EXERCISE PROMPT.
Each line of the listing should be reproduced exactly.

DATA.

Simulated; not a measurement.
{"formula": "SrMg6In2", "space_group": "P4/mmm", "property": "orbital make-up of the electronic states", "method": {"name": "r²SCAN, with Löwdin's projections of the states", "program": "our DFT code", "known_error": "In our tests on 61 crystals, our DFT code and VASP agreed within 0.05 eV on a centre and 1 point on a share nine times in ten, but another choice of orbitals often changes a share by 10 to 60% of itself, and typically moves a centre by 0.1 eV, or by 0.3 for an early metal's d and 0.7 for a metal's p."}, "notes": ["Our DFT code projects the states on free atoms' orbitals, made orthogonal by Löwdin's method, and our own script averages over energy, so counts and shares are approximate.", "A shell's centre is the mean energy of the middle 80% of its filled states, over all its element's atoms, and its marks are the means around their 10% and 90% points. Its count includes its share of the bonds, so a formally empty shell has one too.", "Energies are from the Fermi level, and states are counted down to −17 eV. A shell may have gaps between its marks, so its centre is a mean and needn't be a level. Weight in a distant band can pull a mark far out, and the centre too.", "Densities of states are of both spins, and are converged to about 5%, except beside narrow peaks and in dips. Those at the Fermi level are averaged over about 0.1 eV, so beside a steep edge they take in its tail.", "The empty d shell of Sr is projected on for the shares, and not for the counts.", "The d shell of Sr is wide enough to take in part of the neighbours' states, so its weight at the Fermi level can be too high.", "These states are calculated without spin–orbit coupling, which would split In 5p."], "caution": "Some of these results are doubtful; see the notes after them.", "values": {"filled_shells": {"In 5s": {"electrons_per_atom": 1.5, "centre_eV": -5.59, "lower_mark_eV": -7.2, "upper_mark_eV": -1.9}, "In 5p": {"electrons_per_atom": 3.4, "centre_eV": -1.88, "lower_mark_eV": -4.7, "upper_mark_eV": -0.4}}, "states_at_the_fermi_level_per_eV_per_atom": 0.38, "mean_states_per_eV_per_atom_in_ranges_from_the_fermi_level": {"−1.5 to 0 eV": 0.47, "−0.3 to 0 eV": 0.44, "0 to 0.3 eV": 0.34, "0 to 1.5 eV": 0.39}, "shares_at_the_fermi_level_percent": {"In 5p": 35, "Sr 4d": 12, "In 5s": 4, "the rest": 49}, "states_at_the_fermi_level_per_eV_per_atom_of_its_element": {"Sr 4d": 0.4, "In 5s": 0.069, "In 5p": 0.6}}, "structure": {"cell": {"a": 4.725, "c": 10.398}, "sites": [["Sr", "1a", 0, 0, 0], ["Mg", "1b", 0, 0, 0.5], ["Mg", "1d", 0.5, 0.5, 0.5], ["Mg", "4i", 0, 0.5, 0.2986], ["In", "2h", 0.5, 0.5, 0.1367]], "relaxed_in": "r²SCAN", "starting_structure": "a calculated one from the Alexandria database"}, "ground_state": {"method": "r²SCAN", "program": "our DFT code", "energy_above_hull_meV_per_atom": 14, "magnetic_order": "none"}, "notes_on_the_results": {"notes": ["Within 1.5 eV of the Fermi level the density of states, per eV and atom and averaged over about 0.1 eV, is highest (0.56) at +1.35 eV. Within 1.5 eV of the Fermi level it is lowest (0.28) at +0.50 eV.", "The rest of the states lies in shells that aren't named, such as most elements' outer s, or in no orbital, as between the atoms. At the Fermi level it is so large that the named shells are a poor description. Most metals' empty p shells aren't projected on, so their neighbours' counts and shares take in part of that weight."]}, "run_times": {"this_property": ["Our DFT code, r²SCAN single point with density of states, 2 runs (9 atoms, 256 k-points, 1,372-point k-mesh for the density of states): 10 to 15 s each on 16 vCPUs (AMD EPYC).", "Of these, the runs added for the analysis of the shells (methods run: r²SCAN) used 4.0 vCPU-minutes.", "Of these, the runs added for the analysis of the Fermi level (methods run: r²SCAN) used 2.7 vCPU-minutes.", "A calculation may also rest on runs that weren't added for it."]}}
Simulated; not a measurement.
{"formula": "CsNaBr2", "space_group": "P4/nmm", "property": "spin–orbit splittings at the band edges", "method": {"name": "r²SCAN with spin–orbit coupling", "program": "dft", "known_error": "In our tests on 11 semiconductors with no atom heavier than tellurium, r²SCAN's split-off energies were typically 5% under the measured ones (in Carrier and Wei, arXiv:cond-mat/0403409), while its gaps are usually too narrow, and its spin splittings have had only one test against measurement (Sakano et al., arXiv:1205.3005)."}, "notes": ["The bands, and so the gap, were made self-consistent with spin–orbit coupling, with no atom moved.", "The crystal has an inversion, which with time reversal keeps every level twofold, so no band's spins are split.", "The remaining notes are on the crystal's structure and ground state.", "The gap of a halide in r²SCAN+rVV10 is typically 25 to 35% too narrow, by our tests."], "structure": {"origin_choice": 2, "cell": {"a": 5.36, "c": 10.301}, "sites": [["Cs", "2c", 0.25, 0.25, 0.3033], ["Na", "2c", 0.25, 0.25, 0.9112], ["Br", "2a", 0.75, 0.25, 0], ["Br", "2c", 0.25, 0.25, 0.6454]], "relaxed_in": "r²SCAN+rVV10", "starting_structure": "a calculated one from the Alexandria database"}, "values": {"r²SCAN_gap_without_the_coupling_eV": 4.87, "r²SCAN_gap_with_the_coupling_eV": 4.78, "valence_top_at": "Γ", "conduction_bottom_at": "Γ", "valence_spin_splitting_meV": 0, "valence_spin_splitting_coefficient_α_eV_Å": 0, "conduction_spin_splitting_meV": 0, "conduction_spin_splitting_coefficient_α_eV_Å": 0}, "ground_state": {"method": "r²SCAN+rVV10", "program": "dft", "energy_above_hull_meV_per_atom": 55, "magnetic_order": "none"}, "notes_on_the_results": {"notes": ["Without the coupling, neither edge is a threefold level that lies clear of the other bands, so no split-off energy is given."]}, "run_times": {"this_property": ["r²SCAN single point, 2 runs (8 atoms): 7 s (36 k-points) and 9 s (128 k-points) on 4 vCPUs (Intel Xeon).", "r²SCAN single point with band energies, 3 runs (8 atoms, 36 k-points): from 7 s (bands at 5 k-points) to 13 s (bands at 43 k-points) on 4 vCPUs (Intel Xeon), summing to 29 s.", "r²SCAN+SOC single point with band energies (8 atoms, 36 k-points, with a search for the band edges over many further k-points): 5 s on 16 vCPUs (Intel Xeon).", "Together these used 4.3 vCPU-minutes."]}}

OUTPUT.
Simulated; not a measurement.
{"formula": "SrMg6In2", "space_group": "P4/mmm", "property": "orbital make-up of the electronic states", "method": {"name": "r²SCAN, with Löwdin's projections of the states", "program": "our DFT code", "known_error": "In our tests on 61 crystals, our DFT code and VASP agreed within 0.05 eV on a centre and 1 point on a share nine times in ten, but another choice of orbitals often changes a share by 10 to 60% of itself, and typically moves a centre by 0.1 eV, or by 0.3 for an early metal's d and 0.7 for a metal's p."}, "notes": ["Our DFT code projects the states on free atoms' orbitals, made orthogonal by Löwdin's method, and our own script averages over energy, so counts and shares are approximate.", "A shell's centre is the mean energy of the middle 80% of its filled states, over all its element's atoms, and its marks are the means around their 10% and 90% points. Its count includes its share of the bonds, so a formally empty shell has one too.", "Energies are from the Fermi level, and states are counted down to −17 eV. A shell may have gaps between its marks, so its centre is a mean and needn't be a level. Weight in a distant band can pull a mark far out, and the centre too.", "Densities of states are of both spins, and are converged to about 5%, except beside narrow peaks and in dips. Those at the Fermi level are averaged over about 0.1 eV, so beside a steep edge they take in its tail.", "The empty d shell of Sr is projected on for the shares, and not for the counts.", "The d shell of Sr is wide enough to take in part of the neighbours' states, so its weight at the Fermi level can be too high.", "These states are calculated without spin–orbit coupling, which would split In 5p."], "caution": "Some of these results are doubtful; see the notes after them.", "values": {"filled_shells": {"In 5s": {"electrons_per_atom": 1.5, "centre_eV": -5.59, "lower_mark_eV": -7.2, "upper_mark_eV": -1.9}, "In 5p": {"electrons_per_atom": 3.4, "centre_eV": -1.88, "lower_mark_eV": -4.7, "upper_mark_eV": -0.4}}, "states_at_the_fermi_level_per_eV_per_atom": 0.38, "mean_states_per_eV_per_atom_in_ranges_from_the_fermi_level": {"−1.5 to 0 eV": 0.47, "−0.3 to 0 eV": 0.44, "0 to 0.3 eV": 0.34, "0 to 1.5 eV": 0.39}, "shares_at_the_fermi_level_percent": {"In 5p": 35, "Sr 4d": 12, "In 5s": 4, "the rest": 49}, "states_at_the_fermi_level_per_eV_per_atom_of_its_element": {"Sr 4d": 0.4, "In 5s": 0.069, "In 5p": 0.6}}, "structure": {"cell": {"a": 4.725, "c": 10.398}, "sites": [["Sr", "1a", 0, 0, 0], ["Mg", "1b", 0, 0, 0.5], ["Mg", "1d", 0.5, 0.5, 0.5], ["Mg", "4i", 0, 0.5, 0.2986], ["In", "2h", 0.5, 0.5, 0.1367]], "relaxed_in": "r²SCAN", "starting_structure": "a calculated one from the Alexandria database"}, "ground_state": {"method": "r²SCAN", "program": "our DFT code", "energy_above_hull_meV_per_atom": 14, "magnetic_order": "none"}, "notes_on_the_results": {"notes": ["Within 1.5 eV of the Fermi level the density of states, per eV and atom and averaged over about 0.1 eV, is highest (0.56) at +1.35 eV. Within 1.5 eV of the Fermi level it is lowest (0.28) at +0.50 eV.", "The rest of the states lies in shells that aren't named, such as most elements' outer s, or in no orbital, as between the atoms. At the Fermi level it is so large that the named shells are a poor description. Most metals' empty p shells aren't projected on, so their neighbours' counts and shares take in part of that weight."]}, "run_times": {"this_property": ["Our DFT code, r²SCAN single point with density of states, 2 runs (9 atoms, 256 k-points, 1,372-point k-mesh for the density of states): 10 to 15 s each on 16 vCPUs (AMD EPYC).", "Of these, the runs added for the analysis of the shells (methods run: r²SCAN) used 4.0 vCPU-minutes.", "Of these, the runs added for the analysis of the Fermi level (methods run: r²SCAN) used 2.7 vCPU-minutes.", "A calculation may also rest on runs that weren't added for it."]}}
Simulated; not a measurement.
{"formula": "CsNaBr2", "space_group": "P4/nmm", "property": "spin–orbit splittings at the band edges", "method": {"name": "r²SCAN with spin–orbit coupling", "program": "dft", "known_error": "In our tests on 11 semiconductors with no atom heavier than tellurium, r²SCAN's split-off energies were typically 5% under the measured ones (in Carrier and Wei, arXiv:cond-mat/0403409), while its gaps are usually too narrow, and its spin splittings have had only one test against measurement (Sakano et al., arXiv:1205.3005)."}, "notes": ["The bands, and so the gap, were made self-consistent with spin–orbit coupling, with no atom moved.", "The crystal has an inversion, which with time reversal keeps every level twofold, so no band's spins are split.", "The remaining notes are on the crystal's structure and ground state.", "The gap of a halide in r²SCAN+rVV10 is typically 25 to 35% too narrow, by our tests."], "structure": {"origin_choice": 2, "cell": {"a": 5.36, "c": 10.301}, "sites": [["Cs", "2c", 0.25, 0.25, 0.3033], ["Na", "2c", 0.25, 0.25, 0.9112], ["Br", "2a", 0.75, 0.25, 0], ["Br", "2c", 0.25, 0.25, 0.6454]], "relaxed_in": "r²SCAN+rVV10", "starting_structure": "a calculated one from the Alexandria database"}, "values": {"r²SCAN_gap_without_the_coupling_eV": 4.87, "r²SCAN_gap_with_the_coupling_eV": 4.78, "valence_top_at": "Γ", "conduction_bottom_at": "Γ", "valence_spin_splitting_meV": 0, "valence_spin_splitting_coefficient_α_eV_Å": 0, "conduction_spin_splitting_meV": 0, "conduction_spin_splitting_coefficient_α_eV_Å": 0}, "ground_state": {"method": "r²SCAN+rVV10", "program": "dft", "energy_above_hull_meV_per_atom": 55, "magnetic_order": "none"}, "notes_on_the_results": {"notes": ["Without the coupling, neither edge is a threefold level that lies clear of the other bands, so no split-off energy is given."]}, "run_times": {"this_property": ["r²SCAN single point, 2 runs (8 atoms): 7 s (36 k-points) and 9 s (128 k-points) on 4 vCPUs (Intel Xeon).", "r²SCAN single point with band energies, 3 runs (8 atoms, 36 k-points): from 7 s (bands at 5 k-points) to 13 s (bands at 43 k-points) on 4 vCPUs (Intel Xeon), summing to 29 s.", "r²SCAN+SOC single point with band energies (8 atoms, 36 k-points, with a search for the band edges over many further k-points): 5 s on 16 vCPUs (Intel Xeon).", "Together these used 4.3 vCPU-minutes."]}}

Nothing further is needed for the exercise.